Yesterday's forecast = previous momentum $m_{t-1}$
Today's temperature = current gradient $g_t$
90% old + 10% new = the exponential moving average (EMA)

PART B

The Formula: Exponential Moving Average (EMA)

$$m_t = \beta_1 \cdot m_{t-1} + (1 - \beta_1) \cdot g_t$$

$m_t$ The new smoothed gradient
("momentum" at step $t$)

$\beta_1 \cdot m_{t-1}$ 90% of the old average
("memory" of past gradients)

$(1 - \beta_1) \cdot g_t$ 10% of the new gradient
("today's observation")

$\beta_1 = 0.9$ The default. Higher = smoother
but slower to react to changes

$m_t$: The smoothed gradient (momentum) at timestep $t$; used in place of the raw noisy gradient
$m_{t-1}$: Previous step's momentum; carries forward the accumulated average direction
$g_t$: Raw stochastic gradient from the current minibatch; noisy but unbiased
$\beta_1$: Decay rate (default 0.9). Controls the tradeoff: higher = smoother average but slower to react to new info
$m_0 = 0$: Initialization; we start with no gradient history, which biases early estimates toward zero (fixed by bias correction on Page 11)

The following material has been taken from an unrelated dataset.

Simulation summary

When Ga2AlBN4 (P-42m) is calculated with GW (G₀W₀@r2SCAN), the computed smallest valence-to-conduction band gap at the same k-point is 4.424 eV. We ran MS2 on Zr3Sn (Pm-3m) and found that its DOS within ~0.2 eV of EF is 1.207 states/eV per atom and its mean Fermi speed is 3.049 10⁵ m/s. We ran r2SCAN-L on AlZn₂ (P3̄m1) (remark: doubtful: the k-mesh, or the interpolation on it, may be too coarse) and found that its DOS within ~0.2 eV of EF is 0.227 states/eV per atom. We ran AK13 on Ac₃H₃LiNa₂Sb₃ (R32) and found that its electron band mass is 0.33 mₑ. We ran PET-OMAD-S (machine-learned potential) on AlAsGa₃Sb₃ (P3m1) and found that its enthalpy of formation is -0.14 eV per atom. When SrTiO3 (R-3) is calculated with LDA+U, the average ε∞ is 4.497, the polarization-averaged long-wavelength refractive index is 2.120 and the Δn (ne − no) is -0.184. In the lab, SrTiO3 (Pm-3m) shows an electronic permittivity of 6.2 (from n squared) and a refractive index of 2.49 (average index, visible). In the lab, SrTiO3 (phase not stated) shows a size of the birefringence of 0.0024 (single crystal, fully 18O-substituted, approximate low-temperature maximum, under 1.40 kV/cm along [110], rotating analyzer). When BeMgSe₂ (I4̄2d) is calculated with r²SCAN, the ρ_calc is 3.722 g/cm3, the mean nearest-neighbor separation is 2.336 Å, the a is 5.644 Å, the cell parameter along the c axis is 10.71 Å and the average Mg-site bond length (4 nearest neighbors) is 2.565 Å. When AuMg₂N (R3m) is calculated with r2SCAN+rVV10 (remark: doubtful: it includes the strain energy of another functional's geometry), the enthalpy of formation is -0.72 eV per atom. When CdPt₂ (P3̄m1) is calculated with r²SCAN, the basal-plane ρe-ph at room temperature is 5.282 μΩ·cm, the 300 K lattice-scattering resistivity along c is 12.54 μΩ·cm, the electron-phonon mass enhancement parameter λ is 0.226 and the electronic MFP λe (T = 300 K) is 15.93 nm. We ran GGA-PBEsol on Au₂Mg₂Y (I4/mmm) and found that its volume is 20.9 A^3/atom. When SnSi3 (P3m1) (-2% uniaxial strain along [0001]) is calculated with r²SCAN, the average lateral strain is 0.313 %. We ran SevenNet-0 (machine-learned potential) on Au₂CuInNi (P3m1) and found that its enthalpy of formation is 0.08 eV per atom. We ran LDA on CGa₂Ti₆ (P4/mmm) (-1% strain applied along the [001] axis) and found that its volume is 14.2 A^3/atom. We ran GGA-PBEsol on SrTe₃ (P4/mbm) and found that its enthalpy of formation is -0.81 eV per atom. We ran GGA-PBEsol on NbNi₂ (P6/mmm) and found that its enthalpy of formation is -0.17 eV per atom. We ran HSE on AgAu₂Sn₂ (P3m1) (with the lattice vectors of Pd₂AgSn₂) and found that its computed band gap is 0.00 eV.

Why "exponential" moving average?

Because each past gradient's influence decays exponentially with time:

$g_t$ (current) gets weight $(1-\beta_1) = 0.1$
$g_{t-1}$ (1 step ago) gets weight $(1-\beta_1)\beta_1 = 0.1 \times 0.9 = 0.09$
$g_{t-2}$ (2 steps ago) gets weight $(1-\beta_1)\beta_1^2 = 0.1 \times 0.81 = 0.081$
$g_{t-10}$ (10 steps ago) gets weight $0.1 \times 0.9^{10} = 0.1 \times 0.35 = 0.035$
$g_{t-50}$ (50 steps ago) gets weight $0.1 \times 0.9^{50} \approx 0.0005$ (basically forgotten)

With $\beta_1 = 0.9$, the EMA effectively averages the last $\sim 10$ gradients (anything older is <5% weight). It's like a sliding window, but smoother.

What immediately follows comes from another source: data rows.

Calculated properties

Crystal	Symmetry	System	Functional	Remark	Result
orthorhombic SrSi6N8(110)/hexagonal MoTe2(0001), lattice match 2	-	-	r²SCAN+rVV10	-	shortest distance across 2.68 Å
vertical ScOBr/InSe heterostructure of monolayers	-	-	r²SCAN+rVV10 with HSE06 band edges	-	electron barrier from the lower sheet into the upper 0.798 eV
W2B	I4/mcm	partner: MgO(001), face: (0 0 1)	r²SCAN	-	work of adhesion to MgO(001) by r2SCAN 1.35 J/m²
P2/c InTaO4(010) on P63mc ZnO(10-10)	-	-	r²SCAN+rVV10	-	work of separation 1.93 J/m²; shortest distance across 1.97 Å; interface dipole -0.366 eV
cubic GaAs(110)/cubic K2SiF6(110)	-	-	r²SCAN+rVV10	-	work of separation 0.253 J/m²; shortest distance across 2.33 Å; interface dipole 0.747 eV
tetragonal TiAl3(112)/TiAl3-type NbGa3(112)	-	-	r²SCAN+rVV10	-	work of separation 3.62 J/m²; shortest distance across 2.64 Å; contact potential -0.135 eV
pyrite-type PdAs2(100)/stannite-type Ag2ZnSnS4(001)	-	-	r²SCAN+rVV10	-	shortest distance across 2.52 Å; interface dipole -0.105 eV
Fddd SrN6(001) on I-4 ZnGa2Te4(100)	-	-	r²SCAN+rVV10 with HSE06 band edges	-	valence offset (film less substrate) -1.98 eV; conduction offset (film less substrate) 1.39 eV
B2 NdZn(110)/orthorhombic YBO3(100)	-	-	r²SCAN+rVV10	-	shortest distance across 2.43 Å; interface dipole 1.20 eV
P63/mmc MoTe2(0001) on I-42m Zr3GeO8(101)	-	-	r²SCAN+rVV10 with HSE06 band edges	-	valence offset (film less substrate) 1.89 eV; conduction offset (film less substrate) -2.62 eV
Im-3m Li(100) on P6222 NbSi2(0001)	-	-	r²SCAN+rVV10	-	work of separation 1.81 J/m²; shortest distance across 2.41 Å; contact potential -0.987 eV
face-centered cubic Pt(111) on trigonal Hf2N2S(0001), lattice match 2	-	-	r²SCAN+rVV10 with HSE06 band edges	this method failed a lab check: a barrier's change between two metals on one substrate	electron barrier 0.507 eV; hole barrier 1.24 eV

[DFT-r2SCAN] wurtzite AlN in P63mc, Sc on Al's site next to Si on Al's site: transition level above valence band (+1/0) = 4.50 eV, transition level above valence band (0/-1) = 4.77 eV
[DFT-HSE06] monoclinic ZrO2, fluorine interstitial next to magnesium replacing zirconium (remark: Mg_Zr–F_i can rearrange into a lower defect): metastable transition level above valence band (-2/-3) = 1.95 eV, metastable transition level below conduction band (-2/-3) = 3.26 eV
[r2SCAN+rVV10 with HSE06 band edges] CuScSb2S5 in Cmc21, Mg on Sc's site, in the growth that favours it most (remark: further charges may be stable): formation energy with Fermi level in mid gap = 0.43 eV
[DFT-HSE06] monoclinic Al2Si2O7 in C2/m, hydrogen interstitial (remark: The perfect crystal gains by a distortion that a defect or a carrier set off in another calculation, so it is probably unstable at 0 K, and these numbers are for the undistorted form): transition level above valence band (+1/-1) = 4.96 eV, transition level below conduction band (+1/-1) = 2.33 eV
[r2SCAN with HSE06 band edges] tetragonal ordered CuIn0.5Al0.5Se2 in I-42m, neodymium replacing indium, defect formation energy minimized over growth conditions: formation energy with Fermi level at valence band top (charge 0) = 1.04 eV
[r2SCAN+U] spinel ZnMn2O4, (0 0 1) surface, terminated by half a plane of Zn over Mn2O4: outer atoms move out from slab middle (Zn) = -0.79 Å
[DFT-r2SCAN] orthorhombic Na4Ag2BiP in Amm2, neutral vacant bismuth site, Bi-rich chemical potentials: unrelaxed formation energy = 2.71 eV
[r2SCAN+U] triple perovskite Ba3CoNb2O9, (01-12) surface, terminated by half a plane of O over BaNbO, from the bulk band edges: electron affinity = 2.59 eV
[r2SCAN with HSE06 band edges] Bi4V2O11 in P-1, O vacancy, site 2i at 0.44 0.81 0.14, in the growth that favours it most (remark: further charges may be stable): formation energy with Fermi level at valence band top (charge +2) = -3.61 eV, formation energy with Fermi level at valence band top (charge +1) = -1.39 eV
[DFT-r2SCAN] V3Se4 in C2/m, (20-1) surface, ending in Se over VSe: tensile surface stress averaged over directions = 0.8 N/m
[r2SCAN+rVV10] Mg0.75Zn0.25Se in P6_3mc, substitutionally disordered alloy: volume = 25.1 Å³ per atom
[r2SCAN+rVV10 with HSE06 band edges] 2H ε-GaSe, nitrogen replacing selenium, 2i, frac. coords. 2/3 1/3 0.15: emission width at 300 K (electron capture at charge 0) = 0.23 eV
[DFT-r2SCAN] orthorhombic ScHfGe2 in Amm2, (0 0 1) surface, terminated by Ge over Sc: work function = 4.63 eV
[DFT-r2SCAN] monoclinic SrLa3Cr4O12 in Cm, (1 1 -1) surface, terminated by La2O4 over 2 Cr: work function = 2.52 eV
[DFT-HSE06] alpha-quartz SiO2 in P3221, Hf on Si's site next to a vacancy of Si (remark: Hf_Si–v_Si can rearrange into a lower defect): binding energy (positive if they attract) (between neutral defects) = 2.41 eV
[r2SCAN+rVV10 with HSE06 band edges] orthorhombic Ba2CaBi2 in Cmc2_1, bismuth self-interstitial, defect formation energy minimized over growth conditions: formation energy with Fermi level in mid gap = 1.80 eV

Connection to BFGS: In A2, BFGS used gradient history (the $s_k$ and $y_k$ vectors) to build a matrix $H_k$. Adam's momentum also uses gradient history, but much simpler; just a running weighted average, not a matrix update. Same spirit: "use the past to improve the present step."

PART C

Full Hand Computation

Computing $m_t$ Step by Step ($\beta_1 = 0.9$, $m_0 = 0$)

Suppose the noisy gradients are: $g_1 = 8,\; g_2 = 2,\; g_3 = 7,\; g_4 = -1,\; g_5 = 6$

(These jump around because each step uses a different random batch)

$t = 1$: $m_1 = 0.9(0) + 0.1(8)$

Applying the EMA formula: 90% of previous momentum ($m_0 = 0$, no history) + 10% of current gradient ($g_1 = 8$).

$= 0 + 0.8 = $ $0.8$

Only 10% of $g_1$ got through. The rest is from $m_0 = 0$ (no history yet). This is the initialization bias; Page 11 fixes it.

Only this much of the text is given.